Belt et al. (2007) recently proposed the use of a novel biomarker (IP25), which the authors describe as a mono-unsaturated highly-branched isoprenoid that is synthesized by sea ice diatoms that have been shown to be stable in sediments below Arctic sea ice.

What was done
Based on IP25 data obtained from a marine sediment core retrieved from Barrow Strait (7416.05'N, 9106.38'W), which they compared with "complementary proxy data obtained form analysis of other organic biomarkers, stable isotope composition of bulk organic matter, benthic foraminifera, particle size distributions and ratios of inorganic elements," the five UK scientists developed a spring sea ice record for that part of the central Canadian Arctic Archipelago.

What was learned
Vare et al. discovered evidence for a decrease in spring sea ice between approximately 1200 and 800 years before present (BP), which was followed by an increase in sea ice over the last 400 years of their record (between 800 and 400 years BP). "Interestingly," as they describe it, "these latter two intervals coincide with, respectively, the so-called Mediaeval Warm Period and Little Ice Age, which commonly feature in lower latitude palaeo-climatic studies."

What it means
The researchers say they anticipate that the data set from their study "will be important for further palaeo-climate reconstruction and for future climate prediction models," and in this they are correct.
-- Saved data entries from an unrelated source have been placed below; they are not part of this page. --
First-principles data

With r2SCAN+rVV10, we obtain for SiMe3Cl adsorbed on Si(110), with one H on each top Si atom (coverage 0.80 per nm², intact) a Q_Bader(adsorbate), net of -0.01 e and a ΔE_vac on adsorption of -0.27 eV.
Calculations on an O atom (bonded to 2 In and 1 Ga; 3.90 Å from the defect) at interstitial H (charge -1; as a hydroxyl; nearest metals Zn at 2.4 Å, Ga at 2.4 Å, Zn at 2.5 Å, In at 2.7 Å and In at 2.8 Å) in amorphous form of InGaZnO4 with LAK on r2SCAN geometries (remark: such values missed their lab check; a learned potential made the glass; metals trap two of the electrons, and in HSE06 such forms are almost never as stable as charge +1) yield a nuclear quadrupole coupling constant C_Q of ¹⁷O of 3.69 MHz.
Calculations on the Σ25 (430)[001] symmetric tilt grain boundary in CsCl-type RhAl with RPBE (remark: not checked against measurements; may depend on the cell's size) yield a grain boundary formation energy of 1.272 J/m2.
With r²SCAN, we obtain for Si3Ge (P-4m2) with a substitutional In concentration of 7.5×10²⁰/cm³ (2.08% of Si lattice sites) (ordered alloy, periodic array of neutral dopants, site beside 2 Si and 2 Ge, at the undoped r2SCAN lattice, site symmetry mm2, no spin-orbit coupling) (remark: the same calculation in HSE06 missed its lab check; another form is close in energy, and other methods may prefer it) a calculated hole-induced band gap change in the pristine host (jellium model, equal carrier density) of 0.016 eV, an optical effective mass of the undoped host with the same number of holes in a jellium background of 0.345 m_e and an unscreened plasma energy of the undoped host at the same hole concentration with a jellium background of 1.74 eV.
Calculations on a C atom (bonded to H and 2 C; one of 5 alike) of intact adsorbed aniline on bare Cu(111) slab (coverage 1.14 per nm²) with RPBE ΔSCF on r2SCAN+rVV10 geometries (remark: not checked against measurements) yield a ΔEB(C 1s) with Φ of the adsorbate-free surface added, referenced to the C site in gaseous PhNH2 bonded to H and 2 C at heavy-atom distances of 1.39 and 1.40 Å of -0.62 eV.
With r2SCAN+rVV10, we obtain for the reaction RuCpEt(CO)2 → C9H9O2Ru* + H* (by C-H scission; RuCpEt(CO)2 = dicarbonyl(cyclopentadienyl)(ethyl)ruthenium) at a full inhibitor layer of aniline (bound by aniline → C6H6N* + ½ H2; 1.9 per nm²) on Ru(0001) (clean surface) (1.57 nm² cell) (remark: an unconfirmed saddle) a Bader charge of the reacting Ru atom at the transition state of 0.14 e, a Bader charge of the reacting C atom at the transition state of -0.28 e and a Bader charge of the reacting H atom at the transition state of -0.04 e.
With PW6B95-D3(BJ)//ωB97X-D3(BJ), we obtain for the exchange reaction HfI4(g) + AlH3(g) → HfHI3(g) + AlH2I(g) (remark: not checked against measurements) a ΔHr(T = 298 K) of 43.0 kJ/mol.
Calculations on an isolated pair of neutral H and Ru atoms (lowest electronic state found, spin-unrestricted) with scalar-relativistic r2SCAN yield a S² expectation value at an internuclear distance of 0.25 Å of 3.75, a S² expectation value at an internuclear distance of 0.3 Å of 3.75, a S² expectation value at an internuclear distance of 0.35 Å of 3.75, a S² expectation value at an internuclear distance of 0.4 Å of 3.75, a S² expectation value at an internuclear distance of 0.45 Å of 3.75 and a S² expectation value at an internuclear distance of 0.5 Å of 3.75.
With rev-vdW-DF2//r2SCAN+rVV10, we obtain for HfI4 adsorbed on a full inhibitor layer of acetic acid (bound by AcOH → C2H3O2* + ½ H2; 7.4 per nm²), less one molecule per cell, on W(110) (clean surface) (1.48 nm² cell) (remark: not checked against measurements) an adsorption energy of the intact molecule, negative when bound of -0.47 eV.
With ωB97M-V//ωB97X-D3(BJ), we obtain for the gas-phase dissociative electron attachment e⁻ + ReO(NMe2) → ReO + NMe2⁻ (remark: not checked against measurements; a ground state's spin is unsure; lacks the spin-orbit correction) a thermodynamic threshold (T = 0 K) of 3.40 eV.
With ωB97M-V//ωB97X-D3(BJ), we obtain for the gas-phase dissociation V(SiH3)3 → V(SiH3)2 + SiH3 (remark: not checked against measurements) a bond dissociation energy D_0 of 1.53 eV.
Calculations on one added water molecule (whole or as two hydroxyls) in amorphous In-Zn oxide (In:Zn = 1:3) (Fermi level at the conduction band minimum, against water vapour) with HSE06 (relaxed in HSE06) (remark: a learned potential made the glass; not checked against measurements, and a related check on crystals missed; without dispersion) yield a standard deviation over sites beside voids of the formation energy (charge 0, as two hydroxyls) of 0.27 eV.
DFT results

Li₂PdF (R-3m) / r2SCAN / average volume per atom 10.9 Å^3/atom
Hf₂GaSbPo₂ (P-4m2) / r2SCAN / D_calc 10.07 g cm⁻³ / energy relative to competing phases 59 meV atom⁻¹ / cohesive energy Ec 4.27 eV atom⁻¹ / D(EF) 0.22 per eV per atom
Sc2Ti2NbC2N3 (R-3m) / PBEsol / D_calc 5.48 g cm⁻³ / D(EF) 0.24 per eV per atom
TmOBr (R-3m), temperature: 300 / Boltzmann equation in r²SCAN+rVV10 / orientation-averaged phonon thermal conductivity at 300 K from r²SCAN Boltzmann transport calculations 12.26 W/m·K / lattice thermal conductivity along the least conductive direction at 300 K (BTE, r2SCAN) 1.63 W/m·K / lattice thermal conductivity anisotropy κ_max/κ_min at 300 K (dispersion-corrected r2SCAN) 10.8 / mean relative phonon linewidth at 300 K (dispersion-corrected r2SCAN) 0.9 % / relative coherence contribution to the lattice thermal conductivity at 300 K (BTE, r2SCAN) 1 %
SrLaSn₂As₃ (R3m) / r²SCAN+rVV10 / net spin moment 0.00 μB per atom
In₇GeIrO₈ (F-43m), temperature: 300 / Boltzmann equation in PET-MAD, on a structure that the potential relaxed and DFT didn't / directionally averaged lattice contribution to the thermal conductivity at 300 K (MLFF + BTE) 6.77 W/m·K / maximum directional lattice thermal conductivity κ_lat at T = 300 K (BTE with MLIP force constants) 6.77 W/m·K / lattice thermal conductivity along the least conductive direction at 300 K (BTE, machine-learned potential) 6.77 W/m·K / ratio of maximum to minimum directional lattice thermal conductivity at 300 K from the Boltzmann transport equation with a machine learning interatomic potential 1.00 / mean lattice contribution to the thermal conductivity at 300 K with all elements monoisotopic (Boltzmann equation, machine-learnt potential) 6.78 W/m·K / average phonon linewidth as a percentage of frequency at 300 K from a BTE calculation with a machine learning potential (MLP) 2.9 %
Y₄PtGa₁₂ (Im-3m) / r2SCAN / net spin moment 0.00 μB per atom
Ba₃Pt₄Sb₂ (P-62m) / r²SCAN+rVV10, from the optical spectrum / ħω_p (Drude) 2.77 eV
Hg₂SnF₃ (R-3m) / r²SCAN+rVV10, for the best-conducting or the mean polarisation / lowest plasmon energy ħω_p (highest-conductivity or averaged polarization) 3.12 eV
LiSrAuSnP (P4/nmm) / r2SCAN / ρ(300 K) 23.3 μΩ-cm
Na₂CuAs (Cmcm) / r2SCAN / electronic part of the relative permittivity at the r²SCAN level 9.45
ScMg₃ (Fm-3m) / r2SCAN / D_calc 2.18 g cm⁻³ / energy relative to competing phases -8 meV atom⁻¹ / cohesive energy Ec 2.32 eV atom⁻¹ / D(EF) 0.52 per eV per atom
BiMgO(BO₃) (Pbcn) / r²SCAN+rVV10 / net spin moment 0.00 μB per atom
TbRhSi3 (I4mm) / r2SCAN / average volume per atom 16.9 Å^3/atom
Co₂FeO₆ (C2/m) / r2SCAN / average volume per atom 9.0 Å^3/atom
Li₅Ir₂PdPt₂ (Amm2) / r²SCAN+rVV10 / average volume per atom 13.3 Å^3/atom
Ba₆N₃ClF₂ (P-3m1) / r²SCAN+rVV10 / average volume per atom 24.0 Å^3/atom
Ag₄SeS (Amm2) / r2SCAN / me* 0.40 m0
YbTh (P4/mmm) / r²SCAN+rVV10 / D_calc 10.96 g cm⁻³ / cohesive energy Ec 4.22 eV atom⁻¹ / D(EF) 1.068 per eV per atom
SnGe₂Te₃ (P3m1) / r²SCAN, of the electrons alone, at long wavelengths / refractive index anisotropy (Δn) 0.616 / real part of the refractive index 6.280
LiYPb (P-6m2) / r2SCAN / D_calc 6.99 g cm⁻³ / energy relative to competing phases 57 meV atom⁻¹ / cohesive energy Ec 3.46 eV atom⁻¹ / D(EF) 0.30 per eV per atom
LaAu₂Si₂ (I4/mmm) / r2SCAN / maximum zone-center phonon frequency without the nonanalytic correction 420 1/cm / lowest optical phonon frequency 55 1/cm / in-phase vibration frequency of La and its periodic replicas 101 1/cm
KNaCl₂ (P4/mmm) / r²SCAN+rVV10 / ΔHf -2.16 eV atom⁻¹
H₃AsO₃ (R-3) / G0W0 with the Bethe-Salpeter equation (from r²SCAN) / energy of the lowest-lying direct excitonic state at the G₀W₀+BSE level 5.91 eV / calculated binding energy of the exciton associated with the optical gap 1.21 eV
NaTl₂ScBr₆ (Fm-3m) / r2SCAN / net spin moment 0.00 μB per atom
BaHBO₂ (P2₁/c) / r2SCAN / average volume per atom 14.1 Å^3/atom
Sc₂NH (R-3m) / r2SCAN / average volume per atom 11.7 Å^3/atom
Na₃C (P-3) / r²SCAN+rVV10 / ΔHf 0.01 eV atom⁻¹
Mg₂PCl (I-42d) / r²SCAN+rVV10 / D_calc 1.94 g cm⁻³ / energy relative to competing phases 205 meV atom⁻¹ / cohesive energy Ec 3.26 eV atom⁻¹
cassiterite (SnO₂) / r²SCAN+rVV10 / energy separation to the next band at the valence band maximum 0.77 eV / minimum interband spacing to the next-higher band over near-edge electron states 4.88 eV / smallest separation ΔE_min to the next band for near-edge hole states 0.64 eV / energy separation between the CBM and the opposite-spin conduction band edge 0.00 eV / splitting between the spin-up and spin-down valence band maxima 0.00 eV
PbGaI5 (I-4) / r²SCAN+rVV10, averaged at 300 K / average effective mass of holes 0.34 m0
LuZrSb (P4/nmm) / r²SCAN+rVV10 / average volume per atom 24.1 Å^3/atom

We will soon be adding its findings to our Medieval Warm Period Project, for example, where it will further demonstrate the global nature of the MWP, which other data suggest was often warmer that what the earth has been during the Current Warm Period, which observation does not accord well with state-of-the-art climate model simulations.

Belt, S.T., Masse, G., Rowland, S.J., Poulin, M., Michel, C. and LeBlanc, B. 2007. A novel chemical fossil of palaeo sea ice: IP25. Organic Geochemistry 38: 16-27.